Excerpt:
Parties to the transaction
The primary acquiring firm is WILRU One Hundred and Thirty Four (Pty) Ltd (“WILRU 134”). WILRU 134 has its registered address in Windhoek, Namibia and it is wholly-owned by Glencore International AG (“GIAG”). GIAG is a wholly-owned subsidiary of Glencore plc (“Glencore”). Glencore is not controlled by any firm and is listed on both the London and Hong Kong stock exchanges.
Glencore’s activities include amongst others the worldwide production, refining, transporting, storing and supply of metals, minerals, energy products and agricultural products. Relevant to this transaction is that Glencore, through its subsidiaries, is involved in the zinc and lead market, as Glencore engages in the sales of zinc and lead metals which are produced from concentrates processed through their subsidiaries’ facilities as well as through arrangements with other companies.
The primary target firm is Exxaro Base Metals Namibia (Pty) Ltd (“Exxaro BMN”), a wholly-owned subsidiary of Exxaro Resources. Exxaro BMN holds a 99.9% shareholding in Rosh Pinah Mine Holdings (Pty) Ltd (“Rosh Pinah”) which holds a 4.25% shareholding in Rosh Pinah Zinc Corporation (Pty) Ltd (“RPZC”) located in Namibia. Exxaro BMN carries out zinc and lead ore mining and beneficiation through its effective 50.04% shareholding in RPZC.
Proposed transaction
In terms of the proposed transaction, Glencore Finance (Bermuda) Limited (“GFB”) and WILRU 134 will ultimately acquire 100% of the shares in Exxaro BMN from Exxaro Base Metals and Industrial Metals Holdings.
Post-transaction, WILRU 134 will own and control the entire zinc asset portfolio in Namibia, in which WILRU 134 already holds a 30.05% non-controlling interest prior to the transaction.

Your instructions: According to the excerpt on the Exxaro BMN transaction, on which stock exchanges is Glencore plc listed?

Listed entries:
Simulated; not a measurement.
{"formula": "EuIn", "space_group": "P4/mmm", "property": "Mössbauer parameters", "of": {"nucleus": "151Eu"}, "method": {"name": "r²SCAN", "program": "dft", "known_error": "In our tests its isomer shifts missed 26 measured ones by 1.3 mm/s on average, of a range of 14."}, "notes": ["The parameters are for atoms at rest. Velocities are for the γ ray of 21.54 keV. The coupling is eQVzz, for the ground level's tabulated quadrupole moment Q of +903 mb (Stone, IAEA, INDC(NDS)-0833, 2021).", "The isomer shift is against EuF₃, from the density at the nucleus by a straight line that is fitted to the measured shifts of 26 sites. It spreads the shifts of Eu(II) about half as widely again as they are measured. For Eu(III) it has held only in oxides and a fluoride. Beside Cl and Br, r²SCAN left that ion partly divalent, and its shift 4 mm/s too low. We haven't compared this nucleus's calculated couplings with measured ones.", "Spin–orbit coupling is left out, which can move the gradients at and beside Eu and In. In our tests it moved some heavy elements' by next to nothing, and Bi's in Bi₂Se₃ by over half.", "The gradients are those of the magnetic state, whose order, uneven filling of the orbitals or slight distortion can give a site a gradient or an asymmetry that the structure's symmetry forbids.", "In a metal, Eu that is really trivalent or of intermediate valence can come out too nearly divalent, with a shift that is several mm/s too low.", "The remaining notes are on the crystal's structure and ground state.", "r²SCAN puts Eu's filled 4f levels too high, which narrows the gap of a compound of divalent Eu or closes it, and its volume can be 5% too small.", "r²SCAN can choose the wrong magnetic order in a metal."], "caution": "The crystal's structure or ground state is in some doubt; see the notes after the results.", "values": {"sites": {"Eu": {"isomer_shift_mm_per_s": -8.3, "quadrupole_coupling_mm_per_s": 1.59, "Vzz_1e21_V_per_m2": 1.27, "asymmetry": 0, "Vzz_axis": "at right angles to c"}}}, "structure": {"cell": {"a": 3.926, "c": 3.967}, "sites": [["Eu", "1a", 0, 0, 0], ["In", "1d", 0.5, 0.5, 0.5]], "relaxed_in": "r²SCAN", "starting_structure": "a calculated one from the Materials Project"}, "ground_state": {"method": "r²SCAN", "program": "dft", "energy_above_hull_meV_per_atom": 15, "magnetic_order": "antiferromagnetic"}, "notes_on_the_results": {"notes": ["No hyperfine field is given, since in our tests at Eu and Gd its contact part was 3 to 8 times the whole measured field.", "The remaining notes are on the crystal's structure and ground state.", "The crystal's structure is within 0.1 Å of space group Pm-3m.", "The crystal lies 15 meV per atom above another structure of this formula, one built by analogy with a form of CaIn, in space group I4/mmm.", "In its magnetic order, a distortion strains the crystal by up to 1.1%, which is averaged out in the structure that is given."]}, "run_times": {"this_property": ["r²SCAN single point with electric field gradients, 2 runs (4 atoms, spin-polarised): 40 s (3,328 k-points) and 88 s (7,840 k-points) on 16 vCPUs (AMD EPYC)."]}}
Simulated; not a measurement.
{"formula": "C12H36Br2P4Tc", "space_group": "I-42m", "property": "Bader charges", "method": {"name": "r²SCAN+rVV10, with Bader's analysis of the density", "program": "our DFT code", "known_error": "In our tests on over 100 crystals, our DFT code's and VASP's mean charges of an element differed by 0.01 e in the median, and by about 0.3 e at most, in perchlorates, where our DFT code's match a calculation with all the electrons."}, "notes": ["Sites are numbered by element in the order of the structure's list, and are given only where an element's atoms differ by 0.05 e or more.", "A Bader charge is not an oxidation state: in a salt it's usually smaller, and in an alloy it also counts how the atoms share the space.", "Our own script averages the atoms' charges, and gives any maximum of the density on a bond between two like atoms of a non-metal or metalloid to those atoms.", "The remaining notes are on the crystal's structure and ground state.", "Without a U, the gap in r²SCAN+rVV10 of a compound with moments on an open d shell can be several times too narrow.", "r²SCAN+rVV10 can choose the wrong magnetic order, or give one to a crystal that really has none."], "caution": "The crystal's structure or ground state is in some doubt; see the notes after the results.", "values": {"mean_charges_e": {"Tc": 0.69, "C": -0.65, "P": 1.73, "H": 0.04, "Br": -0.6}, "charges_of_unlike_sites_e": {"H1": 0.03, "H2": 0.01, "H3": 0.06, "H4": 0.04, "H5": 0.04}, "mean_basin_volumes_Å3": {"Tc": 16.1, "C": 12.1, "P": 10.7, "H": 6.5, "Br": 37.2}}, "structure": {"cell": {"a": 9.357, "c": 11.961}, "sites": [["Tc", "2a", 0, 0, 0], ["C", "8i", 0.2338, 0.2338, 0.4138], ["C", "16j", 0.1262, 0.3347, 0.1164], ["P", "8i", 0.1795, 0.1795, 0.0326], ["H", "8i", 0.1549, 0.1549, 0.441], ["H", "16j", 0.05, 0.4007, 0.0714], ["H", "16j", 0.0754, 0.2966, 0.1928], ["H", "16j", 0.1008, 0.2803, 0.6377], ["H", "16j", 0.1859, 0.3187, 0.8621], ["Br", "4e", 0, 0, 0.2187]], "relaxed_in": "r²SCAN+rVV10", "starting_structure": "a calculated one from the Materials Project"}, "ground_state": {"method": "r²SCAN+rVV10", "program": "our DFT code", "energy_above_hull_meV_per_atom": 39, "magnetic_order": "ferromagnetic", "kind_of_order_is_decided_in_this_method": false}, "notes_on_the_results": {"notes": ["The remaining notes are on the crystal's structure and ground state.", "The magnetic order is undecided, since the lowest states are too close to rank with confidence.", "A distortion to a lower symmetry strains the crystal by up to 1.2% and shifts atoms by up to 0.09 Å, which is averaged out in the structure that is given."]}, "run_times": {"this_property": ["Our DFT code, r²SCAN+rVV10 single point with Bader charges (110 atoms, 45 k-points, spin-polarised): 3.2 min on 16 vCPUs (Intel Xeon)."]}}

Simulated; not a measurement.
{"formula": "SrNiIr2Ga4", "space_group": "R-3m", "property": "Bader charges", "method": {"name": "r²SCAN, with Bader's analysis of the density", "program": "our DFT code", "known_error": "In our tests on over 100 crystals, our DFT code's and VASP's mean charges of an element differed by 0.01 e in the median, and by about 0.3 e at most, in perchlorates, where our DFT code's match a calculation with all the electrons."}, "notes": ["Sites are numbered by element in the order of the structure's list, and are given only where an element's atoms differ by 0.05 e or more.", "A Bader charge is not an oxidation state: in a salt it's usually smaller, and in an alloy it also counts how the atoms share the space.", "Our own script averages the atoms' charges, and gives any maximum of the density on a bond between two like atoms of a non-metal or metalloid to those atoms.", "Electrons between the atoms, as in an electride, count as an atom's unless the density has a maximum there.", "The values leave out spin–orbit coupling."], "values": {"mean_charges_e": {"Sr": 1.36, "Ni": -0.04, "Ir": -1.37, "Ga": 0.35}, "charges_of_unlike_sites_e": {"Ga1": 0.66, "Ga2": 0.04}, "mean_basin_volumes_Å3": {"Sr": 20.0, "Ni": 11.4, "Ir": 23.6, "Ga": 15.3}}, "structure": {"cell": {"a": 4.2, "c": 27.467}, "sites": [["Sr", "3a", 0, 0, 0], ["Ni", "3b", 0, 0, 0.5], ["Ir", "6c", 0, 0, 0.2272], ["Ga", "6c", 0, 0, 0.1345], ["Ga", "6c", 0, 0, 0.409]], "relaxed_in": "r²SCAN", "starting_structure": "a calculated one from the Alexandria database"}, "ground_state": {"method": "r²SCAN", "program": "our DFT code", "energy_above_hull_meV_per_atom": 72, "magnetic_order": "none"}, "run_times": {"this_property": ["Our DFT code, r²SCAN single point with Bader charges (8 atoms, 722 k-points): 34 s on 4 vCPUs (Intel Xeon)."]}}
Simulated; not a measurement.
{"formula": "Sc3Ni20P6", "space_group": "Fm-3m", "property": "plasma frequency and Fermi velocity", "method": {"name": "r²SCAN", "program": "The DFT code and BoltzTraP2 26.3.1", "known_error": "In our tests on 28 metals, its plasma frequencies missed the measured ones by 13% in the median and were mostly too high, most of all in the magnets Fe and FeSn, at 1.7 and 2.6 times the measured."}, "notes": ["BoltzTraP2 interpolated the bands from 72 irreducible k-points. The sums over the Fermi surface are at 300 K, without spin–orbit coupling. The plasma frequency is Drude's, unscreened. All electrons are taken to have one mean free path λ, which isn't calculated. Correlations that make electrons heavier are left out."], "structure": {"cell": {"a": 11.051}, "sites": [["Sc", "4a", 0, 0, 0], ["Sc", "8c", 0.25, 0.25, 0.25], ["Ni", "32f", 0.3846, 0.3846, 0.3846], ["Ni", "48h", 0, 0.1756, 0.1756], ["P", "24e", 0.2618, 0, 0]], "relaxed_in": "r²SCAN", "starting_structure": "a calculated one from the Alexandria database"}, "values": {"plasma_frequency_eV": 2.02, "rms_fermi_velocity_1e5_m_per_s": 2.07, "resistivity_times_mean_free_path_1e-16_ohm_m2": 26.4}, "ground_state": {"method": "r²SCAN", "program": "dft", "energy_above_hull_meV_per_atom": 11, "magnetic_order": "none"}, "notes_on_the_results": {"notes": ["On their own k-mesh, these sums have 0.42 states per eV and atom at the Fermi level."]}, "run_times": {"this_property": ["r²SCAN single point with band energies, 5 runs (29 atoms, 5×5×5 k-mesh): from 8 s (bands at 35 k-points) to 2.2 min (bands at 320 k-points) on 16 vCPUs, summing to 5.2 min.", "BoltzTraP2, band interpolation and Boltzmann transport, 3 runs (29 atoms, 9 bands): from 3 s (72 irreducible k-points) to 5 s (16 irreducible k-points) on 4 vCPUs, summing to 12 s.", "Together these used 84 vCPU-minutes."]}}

Finished exercise: The London and Hong Kong stock exchanges.